Paulding, a 6-foot-5-inch guard, scored 36 points and made nine 3-pointers, the most by a Missouri player in the tournament. He led the Tigers back from a 10-point halftime deficit and had a chance to win the game at the end of regulation.

Paulding rebounded a Wade miss with six seconds left, ran down the court and got off a 15-footer before time expired. The shot missed, and the game remained tied at 80.

In overtime, Marquette was perfect. The Golden Eagles did not miss a shot, with freshman Steve Novak hitting three 3-pointers. Missouri trailed 90-89 with 2:03 remaining but didn’t score again until Paulding hit a three with under 20 seconds to go and the game already decided. Milwaukee’s MU beat the Tigers 101-92, knocking them out of the tournament.

“It was pretty much out of our control,” Paulding said in a phone interview after his team won Saturday night. “When teams play like that, there’s nothing you can do about it.”

Although Missouri lost, Paulding put on a show.

“I think the game before that, I didn’t shoot that well because of the dome that I had to get used to playing in,” he said. “That morning, shootaround felt good. I had a good feeling shooting the ball. It was just one of those nights when you’re kind of in the zone."

Paulding might have felt like Michael Jordan did during the first game of the 1992 NBA Finals. Jordan, who didn’t attempt many 3-pointers, memorably shrugged his shoulders after hitting his sixth 3 of the game.

“I was surprised because I don’t consider myself a shooter, a guy that can make nine 3’s,” Paulding said. “But once you get that feeling, you just want to shoot the ball every time.”

Wade scored 24 in the game but was outdone by teammate Travis Diener, who scored 26. But after Marquette’s win against Missouri, Wade dominated.
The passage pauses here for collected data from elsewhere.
Computed values

C14H14N4O6 (P-1), at 0.5 GPa by MS0 → calculated bandgap energy 2.5 eV
Sr2LaNbO6 (C2/m, no. 12), on the lattice of Ba2LaNbO6 by PBEsol → calculated bandgap energy 3.1 eV
Hf3Si5C8 (P3m1) by r²SCAN → volume per atom 12 Å³/atom
Zn2InSb2 (I4/mmm), +1.2% biaxial strain in the (110) plane by r²SCAN+SOC → near-Fermi-level density of states (DOS, window half-width ≈ 0.2 eV) 0.307 states/eV per atom, E(ε) − E(0) 0.365 meV atom⁻¹, average in-plane stress (σ_xx + σ_yy)/2 (tensile > 0) 0.270 GPa
VPtS3Se (Pm, no. 6) by r²SCAN+rVV10 → total magnetic moment per atom 0.2 μ_B/atom
BaIr2Ga5 (Immm, no. 71) by SevenNet-0 (machine-learned potential) → E_f -0.5 eV per atom
Pd3Cu3Au2 (Cmmm, no. 65) by r²SCAN → maximum first-shell bond length around copper 2.833 Å
C30H12O4 (P-1) by rVV10 (remark: doubtful) → hole effective mass m_h* harmonically averaged over directions 2.155 mₑ
CsRbLi2Br4 (Imm2), +1.2% shear strain between [100] and [010] by PBEsol (remark: doubtful) → hole effective mass m_h* harmonically averaged over directions 1.129 mₑ
BeHgSi2As4 (I-4, no. 82) by LDA → hole effective mass m_h* harmonically averaged over directions 0.146 mₑ
Y2C electride (R-3m, no. 166), +0.75% biaxial strain in the (10-10) plane by PBEsol → volume per atom 23 Å³/atom [observed: unstrained Y2C (R-3m): volume = 22.71 Å³/atom (diffraction)]
KNbS3 (Amm2, no. 38), -2.4% uniaxial strain along [001] by optPBE-vdW (remark: doubtful: it relaxed to a cell whose proportions differ from the given one's by over 8%) → E(ε) − E(0) 0.635 meV atom⁻¹, σ (uniaxial, tension positive) -0.235 GPa
Fe5RuPd4 (Cmmm, no. 65), -1% biaxial strain in the (100) plane by PBEsol → maximum first-shell bond length around iron 2.706 Å, strain along the (100) plane normal 1.213 %
Nb5Ga2C3 (R-3m, no. 166) by PET-OMat-S (machine-learned potential) → E_f -0.6 eV per atom
Fe2Si8As3P5 (P1), P1 order with 42% unlike pairs by HSE06 → calculated density 4.007 g/cc, nearest-neighbor distance averaged over all atoms 2.261 Å, a 6.111 Å, lattice parameter b 6.290 Å, unit-cell edge length c 8.625 Å
GaBiSe2 (R-3m, no. 166) by MACE-MPA-0 (machine-learned potential) → bulk modulus B 35 GPa
La2NiAl4Ge2 (I4/mmm, no. 139) by PET-OMat-S (machine-learned potential) → stiffness matrix element C44 43.99 GPa, polycrystalline Poisson's ratio ν (Hill average) 0.213, longitudinal wave velocity of the polycrystalline aggregate 5.121 km s⁻¹, polycrystalline shear wave velocity 3.093 km s⁻¹, θ_D^el 372.4 K
Pt5RuZn4 (P4/mmm, no. 123) by PBEsol+SOC → near-Fermi-level density of states (DOS, window half-width ≈ 0.2 eV) 0.578 states/eV per atom
Fe3PtCo4 (P4/mmm, no. 123) by PBEsol → calculated density 10.84 g/cc, nearest-neighbor distance averaged over all atoms 2.414 Å, a 5.717 Å, unit-cell edge length c 2.806 Å, average Co-site bond length (12 nearest neighbors) 2.558 Å
CrNi2Ga (P4/mmm, no. 123) by HISS → near-Fermi-level density of states (DOS, window half-width ≈ 0.2 eV) 0.311 states/eV per atom, near-E_F spin polarization 13.71 %, highest spin moment of any atom 3.627 Bohr magnetons
Ti2Nb2Si3 (R-3m, no. 166) by r²SCAN → calculated density 5.099 g/cc, nearest-neighbor distance averaged over all atoms 2.551 Å, a 4.015 Å, unit-cell edge length c 25.60 Å, average Si-site bond length (6 nearest neighbors) 2.579 Å
Ba2N (R-3m, no. 166) by rVV10 → lowest zone-centre optic mode frequency (negative when imaginary) 59.85 cm^-1
FeGaI6 (Cm, no. 8) by PBEsol0 → highest spin moment of any atom 3.826 Bohr magnetons
BaVAsO6 (P-31c, no. 163) by PET-MAD-S 1.6+D3(BJ) (machine-learned potential) → polycrystalline shear wave velocity 3.033 km s⁻¹, θ_D^el 423.7 K
Ta5Co (P4/mmm, no. 123) by r²SCAN-L → near-Fermi-level density of states (DOS, window half-width ≈ 0.2 eV) 0.987 states/eV per atom
BaLaPt4 (F-43m, no. 216) by PBEsol → a 7.809 Å, calculated density 14.74 g/cc, nearest-neighbor distance averaged over all atoms 2.917 Å
Pb5CdSeTe5 (P3m1), -2.4% biaxial strain in the (0001) plane, other dimensions held by HSE06 → calculated bandgap energy 0.8 eV
Rb2AgCuTe2 (P-6m2) by PBEsol → CBM effective mass 0.07 mₑ
LaGaAsBi (C222_1, no. 20), at 2 GPa by PET-OMat-S (machine-learned potential) → volume per atom 26 Å³/atom
ScMnGe (I4/mmm, no. 139) by r²SCAN → polycrystalline Poisson's ratio ν (Hill average) 0.195, longitudinal wave velocity of the polycrystalline aggregate 5.578 km s⁻¹, polycrystalline shear wave velocity 3.434 km s⁻¹, θ_D^el 431.4 K
WAu4 (I4/m, no. 87) by PET-MAD-S 1.6 (machine-learned potential) → volume per atom 17 Å³/atom
TaWMo2Co12 (P-6m2, no. 187), -2% biaxial strain in the (0001) plane by MACE-MPA-0 (machine-learned potential) → volume per atom 11 Å³/atom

“After that game, he pretty much took over the tournament,” Paulding said. “It was pretty special to play against him.”

Paulding said he was happy that Missouri competed with Wade and Marquette.

“It was good for us just to make it a game, and obviously they were the better team,” he said.

This year, the tables are turned. Missouri is seeded third, while Marquette is seeded sixth. And Paulding hopes the result is different too.

“It would be great (if Missouri won),” he said. “It would be kind of revenge for me. But I think the most important thing, it would be good for the Tigers and what Mike Anderson has done for Mizzou basketball. I’m excited to watch the game."